Examiner.com writers can save their work using this screen-scraper script written for the purpose
I've been writing for Examiner.com for over 7 years, and with the news that they're going to shut down I needed to retrieve over 540 articles to repost them on my own website. Lesson learned - it's better to own your own platform than to write for someone elses platform. Anyway, the result is a Node.js script I'm calling articlescraper. The purpose is to traverse an index page that might be split over multiple pages, then extract the articles from the pages linked from the index.

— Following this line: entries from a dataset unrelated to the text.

First-principles data

TiCu4Te4 (P-43m), temperature: 300
functional: DFT (r2SCAN)
lattice thermal conductivity κL in the c direction at 300 K from the phonon BTE with the r2SCAN functional: 5.03 W/(m K)

InZn2AgTe4 (I-4), temperature: 300
functional: DFT (r2SCAN)
lattice thermal conductivity κL in the c direction at 300 K from the phonon BTE with the r2SCAN functional: 3.77 W/(m K)

CuAlTe2 (I-42d), temperature: 300
functional: DFT (r2SCAN)
lattice thermal conductivity κL in the c direction at 300 K from the phonon BTE with the r2SCAN functional: 9.75 W/(m K)
measured: thermal conductivity 0.032 W/(cm K), or 3.2 W/(m K) (chalcopyrite)

GaMg2SbO6 (R3), temperature: 300
functional: DFT (r2SCAN)
lattice thermal conductivity κL in the c direction at 300 K from the phonon BTE with the r2SCAN functional: 10.31 W/(m K)

Ge3P4 (P-43m)
functional: DFT (r2SCAN)
lattice thermal conductivity κL in the c direction at 300 K from the phonon BTE with the r2SCAN functional: 24.62 W/(m K)

zincblende InSb, temperature: 300
functional: r2SCAN+rVV10
lattice thermal conductivity κL in the c direction at 300 K from the phonon BTE with the r2SCAN functional: 15.75 W/(m K)
measured: thermal conductivity 0.18 W/(cm K) (300 K)

ZnMg2O3 (Immm), temperature: 300
functional: r2SCAN+rVV10
lattice thermal conductivity κL in the c direction at 300 K from the phonon BTE with the r2SCAN functional: 18.33 W/(m K)
gain in phonon thermal conductivity at 300 K on removing isotope scattering (r2SCAN with a dispersion correction): 2.7 %

Cd2MgTe3 (Imm2), temperature: 300
functional: DFT (r2SCAN)
lattice thermal conductivity κL in the c direction at 300 K from the phonon BTE with the r2SCAN functional: 5.01 W/(m K)
lattice thermal conductivity enhancement on isotopic purification at 300 K (r2SCAN): 1.6 %

ordered Mg0.2Zn0.8Te (I-4), temperature: 300
functional: DFT (r2SCAN)
lattice thermal conductivity κL in the c direction at 300 K from the phonon BTE with the r2SCAN functional: 13.41 W/(m K)

Mg3SeS2 (C2/c), temperature: 300
functional: DFT (r2SCAN)
lattice thermal conductivity κL in the c direction at 300 K from the phonon BTE with the r2SCAN functional: 5.13 W/(m K)

AgCdGaTe3 (I-42d), temperature: 300
functional: r2SCAN+rVV10
lattice thermal conductivity κL in the c direction at 300 K from the phonon BTE with the r2SCAN functional: 1.39 W/(m K)

Zn2GeS4 (I-4), temperature: 300
functional: DFT (r2SCAN)
lattice thermal conductivity κL in the c direction at 300 K from the phonon BTE with the r2SCAN functional: 10.39 W/(m K)

InZnAsSe (Pmn21), temperature: 300
functional: r2SCAN+rVV10
lattice thermal conductivity κL in the c direction at 300 K from the phonon BTE with the r2SCAN functional: 9.57 W/(m K)

MgAg2GeO4 (Pc), temperature: 300
functional: DFT (r2SCAN)
lattice thermal conductivity κL in the c direction at 300 K from the phonon BTE with the r2SCAN functional: 0.78 W/(m K)

SnBeAg2Se4 (I-4), temperature: 300
functional: DFT (r2SCAN)
lattice thermal conductivity κL in the c direction at 300 K from the phonon BTE with the r2SCAN functional: 0.68 W/(m K)

Zn4TeSe2S (R3m), temperature: 300
functional: DFT (r2SCAN)
lattice thermal conductivity κL in the c direction at 300 K from the phonon BTE with the r2SCAN functional: 8.72 W/(m K)

perovskite GaLuO3 (Pnma), temperature: 300
functional: DFT (r2SCAN)
lattice thermal conductivity κL in the c direction at 300 K from the phonon BTE with the r2SCAN functional: 6.62 W/(m K)

Ag2MgSiTe4 (I-4), temperature: 300
functional: r2SCAN+rVV10
lattice thermal conductivity κL in the c direction at 300 K from the phonon BTE with the r2SCAN functional: 0.77 W/(m K)

hexagonal GaP, temperature: 300, grain: 1
functional: DFT (r2SCAN)
lattice thermal conductivity κL in the c direction at 300 K from the phonon BTE with the r2SCAN functional: 103.81 W/(m K)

That is - the stereotypical blog website has pages listing article teasers in reverse chronological order. The index pages will have URL's like
http://example.com/path/to/index?page=##. The scripts request all the ?page=## pages, saving the data for each teaser in a YAML file.
The second script reads that YAML file, and retrieves each article. It saves article data in another YAML file, and also detects all images downloading them.
The documentation shows how to configure the scripts for Examiner.com. However, they should be useful for other website technology as well. I have a Blogger blog that I want to convert to something else, perhaps my Wordpress blog and it should be easy to accomplish by adjusting the selectors in the configuration file.
NOTE FOR EXAMINER AUTHORS: We own the copyright to our work posted on Examiner. Examiner never asserted ownership over our articles. That means we are fully within our rights to download our articles and resurrect them elsewhere.
Every so often a service will suddenly go belly-up leaving the users of that service scrambling to save their files. At least one photo-sharing site did this, and in the process vaporized a bunch of pictures taken by people. In some cases those were the only copies of those pictures. Think of the proud father whose only picture of his child disappeared in a puff of smoke just because a business suddenly vaporized. That's what is happening to us on Examiner.com right now.
You have until July 10 to retrieve your articles, or they'll be gone forever.